◆ **Given passage**
==================================================

We believe students should seek higher education to become better educated, well-rounded individuals. When students avoid the learning process to receive an easy grade, they only cheat themselves out of the valuable opportunities SUU provides for them to grow. They also cheat whoever pays for their education — parents, taxpayers and other benefactors — out of money that could be used for better causes.
While students who cheat in any form may believe they are helping themselves by increasing their respective GPAs, the consequences for their actions far outweigh the possible benefits.
Some SUU professors go to great lengths to catch plagiarists. Kenny Laundra, assistant professor of sociology, said he and other professors use the Web site www.plagiarism.org, to catch students who plagiarize papers off the Internet. The site assistsprofessors in matching a paper’s content with information

 

published on the Internet or in the Web site’s data base, which contains hundreds of thousands of papers.
Students caught in any form of academic dishonesty at SUU can be disciplined a number of ways up to and including expulsion. Even if students aren’t caught when they cheat, we believe they doom themselves to fail in the future. If students find themselves in jobs where they are required to perform functions they have avoided throughout their education, they are less likely to succeed than those students who actually went through the learning process.
We ask students at SUU to look at education as an opportunity and not a burden and refrain from academic dishonesty — if not for the pure honesty of it, then for the sake of their own futures, as well as people who will depend on them in the future.

The opinion expressed above is the collective perspective of the University Journal and its editorial board. The editorial board meets every Wednesday at 11 a.m. in Room 172 of the Sharwan Smith Center. Visitors are welcome.

Letters to the Editor

I want to know
In response to the Sept. 23 article “On Liberty,” I would like to know the “whole truth” as (Paul) Husselbee so eloquently quotes. The public has a right to know the entirety of the situation so it can better assess the current issues and work toward fixing the damaging restraints.

==================================================

Decide whether each of these statements agrees with the passage on academic dishonesty at SUU, answering yes or no and quoting the words that decide it: (a) Kenny Laundra is an assistant professor of sociology. (b) Expulsion is ruled out as a form of discipline for students caught in academic dishonesty at SUU. (c) Visitors are welcome at the meetings of the editorial board.

◆ **Source material**
==================================================

DFT results

When CoGa2 (space group Fddd) is calculated with DFT-PBEsol (remark: doubtful: two programs disagree under PBEsol), the density of states within about 0.4 eV of the Fermi energy is 0.712 states/eV per atom. We ran DFT-HSE06 on BaF2 (space group P63/mmc) (at 4 GPa) and found that its calculated minimum direct energy gap is 8.095 eV, its harmonic average of the effective mass of holes over crystal directions is 2.161 m_0 and its median photon energy of the optical transitions is 15.40 eV. Experimentally, BaF2 (Fm-3m) at ambient pressure has a smallest direct gap of 11.0 eV (far-UV reflectance). When F6PbV (space group R-3m) is calculated with DFT-r2SCAN, the atomic volume is 13.0 Å³/atom. We ran SevenNet-0 (machine-learned potential) on Au4Ca5Ga (space group P4/mmm) and found that its atomic volume is 24.5 Å³/atom.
{"formula": "PdPbF6", "sg": "R-3m", "xc": "DFT-PBEsol", "calculated band gap [eV]": 1.26}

==================================================

◆ **Written response**
(a) Yes: "Kenny Laundra, assistant professor of sociology".
(b) No: "can be disciplined a number of ways up to and including expulsion".
(c) Yes: "Visitors are welcome."